Discovery is where we discover. It sounds trite but it’s true. Discovery is where we explore how government services might be presented online so that people can do what they need to do, without having to understand how government works.
I think the Discovery stage is one of the most important – but probably the least understood – in the whole design process. It can be tempting to jump in and just start building something, but before you do, you need to create a picture of what users need – not what you think they need.
We need to make sure that we have an accurate, human-centred (not project-centred) understanding of our users and what they want from us. For example, people don’t renew their passport because they want to, they renew because they have to so they can travel abroad or prove who they are. Understanding the context of why people are engaging with us helps us design better services.

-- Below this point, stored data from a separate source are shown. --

Estimates from a network trained on simulations for real and hypothetical materials (not first-principles results).

Calculations on C11H12N4O7S (31-1) (No. 1) with ML-r²SCAN+rVV10 yield a surface energy γ of 0.18 J/m².
With ML-r²SCAN, we obtain for As2Ge2Se5 (No. 164) (temperature: 300 K) an isotopically pure lattice thermal conductivity of 1.37 W m-1 K-1.
With an ML model of a dielectric-dependent hybrid+SOC, we obtain for Ba0.5Ca0.5HfO3/SrZr0.25Sn0.75O3 on Ba0.5Pb0.5Sn0.5Ti0.5O3(001) (remark: this method failed a lab check) a band offset CBM(SrZr0.25Sn0.75O3) − CBM(Ba0.5Ca0.5HfO3) of -0.74 eV.
With ML-r²SCAN+rVV10, we obtain for Pu3S8Tl4Zr (No. 62) a heat of formation of -1.48 eV atom⁻¹.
## amorphous La₀.₇₅Sr₀.₂₅O₁.₃₇₅
ML-DFT (r2SCAN) results
remark: a learned potential made the glass
static dielectric constant: 22.6

## amorphous AlZrOxNy (Al:Zr = 87:13, O:N = 72:28)
ML-DFT (r2SCAN) results
remark: a learned potential made the glass
static dielectric constant: 11.1

## amorphous Y₀.₇Al₀.₁₄Na₀.₀₈Ti₀.₀₈O₁.₄₆
ML-DFT (r2SCAN) results
remark: a learned potential made the glass
static dielectric constant: 16.9

## amorphous In₀.₈Mg₀.₁₁Al₀.₀₉O₁.₄₄₅
ML-DFT (r2SCAN) results
remark: a learned potential made the glass
static dielectric constant: 15.0

## amorphous Si₀.₈₃Zr₀.₀₉B₀.₀₈O₁.₉₆
ML-DFT (r2SCAN) results
remark: a learned potential made the glass
static dielectric constant: 4.36

## amorphous Hf69Al26Mg5 oxide
ML-DFT (r2SCAN) results
remark: a learned potential made the glass
static dielectric constant: 16.4

## amorphous SiMgBOxNy (Si:Mg:B = 54:43:3, O:N = 68:32)
ML-DFT (r2SCAN) results
remark: a learned potential made the glass
static dielectric constant: 8.1

## amorphous As₅₁S₃₄Se₁₅
ML-DFT (r2SCAN) results
remark: a learned potential made the glass
static dielectric constant: 10.3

# Surrogate-model predictions for materials that may not exist

| Formula | Space group | Case | Theory | Remark | Result |
|---|---|---|---|---|---|
| FeLi3Cl5 | #97 | - | ML-hybrid DFT (HSE06) | - | estimated band gap 3.86 eV |
| Ba3Nb2O8 | R-3m | - | ML-HSE06, on the structure from r2SCAN | - | electronic permittivity in HSE06 3.39 |
| P-43n Ag3PO4(110) covered by Pm-3m YMg(100) | - | - | ML-r2SCAN+rVV10 with HSE06 band edges | this method failed a lab check | electron barrier 0.16 eV |
| Ti4Pb2N3 | #166 | - | ML-DFT (r2SCAN) | - | estimated band gap 0.00 eV |
| Ni16Mg7PbO32 | #5 | - | ML-r2SCAN+U+rVV10 | - | hole mass 4.7 m_e |
| melt-quenched amorphous Si0.76La0.24O0.79N0.73 | - | - | ML-r2SCAN+rVV10 | a learned potential made the glass | density 3.88 g/cm³ |
| BiLiTeSe | #10 | - | ML-DFT (r2SCAN) | - | hole mass 0.54 m_e |
| GeSn3O7 | #11 | neutral missing germanium atom, at the Ge-rich extreme | ML-DFT (r2SCAN) | - | formation energy 3.24 eV |
| I4_1/a CaWO4(001) on an Immm K2PtS2(011) substrate | - | - | ML-r2SCAN+rVV10 with HSE06 band edges | - | valence offset (film less substrate) -4.01 eV |
| (110) SrSi2O5 surface | #215 | - | ML-RPBE | - | adsorption energy of CO by RPBE -0.34 eV |
| GaN channel with an amorphous Hf0.6Sm0.4N1.2 dielectric | - | - | ML-r2SCAN with hybrid band edges | a learned potential made the glass; this method failed a lab check; 4f levels left out | electron barrier 0.27 eV |
| ordered BeTe0.5S0.5 | #10 | - | ML-DFT (r2SCAN) | - | static dielectric constant 7.8 |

Q: What does ML-r2SCAN give for RuO2 on ZnTe(110)?
A: The interfacial energy is -0.49 J/m2.

Q: What does ML-r2SCAN+rVV10 with HSE06 band edges give for I4/mcm SrS2(001) on Fdd2 Sr3As4(110)?
A: The valence band offset of SrS2 with respect to Sr3As4 is -0.45 eV.

Task: estimate the ML-r2SCAN+rVV10 with HSE06 band edges result for lithium replacing strontium (Li_Sr) in tetragonal Sr4SbAsO in I4mm, No. 107 (remark: further charges may be stable).
Answer: ε(0/−1) − E_v 0.06 eV

Task: estimate the ML-r2SCAN+rVV10 with HSE06 band edges result for a CaPdF6(10-11) (R-3)/Ge4As2Te7(0001) (R-3m) stack.
Answer: valence band offset of CaPdF6 with respect to Ge4As2Te7 -3.79 eV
At the ML-r²SCAN+rVV10 level, cubic Sr3SnSe4 (Pm-3m) shows a bulk modulus of 48 GPa. According to ML-r2SCAN, rhombohedral NdY2Ni9 (R-3m) has a bulk modulus of 140 GPa. At the ML-r2SCAN level, tetragonal Ca2Pt3SbGe4 (P-4m2) shows a bulk modulus of 102 GPa. According to ML-r²SCAN+rVV10, tetragonal Si2SnGeS6 (I4mm) has a bulk modulus of 23 GPa. According to ML-r2SCAN, hexagonal CaAgTi (P-6m2) has a bulk modulus of 53 GPa. At the ML-r2SCAN level, tetragonal BaAgGa3 (I4mm) shows a bulk modulus of 54 GPa. At the ML-r2SCAN level, trigonal Sr6N3H2Br (P-3m1) shows a bulk modulus of 48 GPa. According to ML-r2SCAN, tetragonal FeEu4O5 (I4/m) has a bulk modulus of 114 GPa.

We recently completed a Discovery stage for the GOV.AU prototype. Here’s what we did to make sure we got our work off to a good start:
Focus on user research
Understanding your users is the most important thing in Discovery and will take the most effort. Make sure you have a full-time embedded user researcher in your team from day one – ideally someone who will stay with the project into Alpha – get out in the field with them as quickly as possible to meet and observe end users.
You should be doing mostly qualitative user research, and ideally in the context of use (their home or workplace for example). Don’t just gather together all the research that has ever been done before… this is useful, but it doesn’t take the place of your team doing hands on research.
Understand the big picture
Make sure you understand the wider context for your project - what is the actual thing that people are doing when they encounter your service (eg. they’re not just registering their company name, they’re starting a business). Pay attention to the role that others are playing in the user’s broader journey – these influencers might include other parts of government or commercial or charitable organisations.
You can make journey maps (based on real customer experiences, not ideal workflows), maps of user needs, Wardley maps, and maps of the service environment (this is a great example from the UK) Make sure that you don’t need domain knowledge or jargon to understand these maps, and you’ll create a great basis to ensure anyone working in or with the team can get a shared understanding quickly.
Don’t start designing just yet!
It’s tempting to start designing and building things quickly. That’s great, but try not to validate your early ideas too fast or before you’ve developed a good understanding of the problems and issues.
Remember, Discovery is for discovering, not validating. The time for designing and making things is Alpha, and that’s coming soon!
Leisa Reichelt is the Head of Service Design at the Digital Transformation Agency.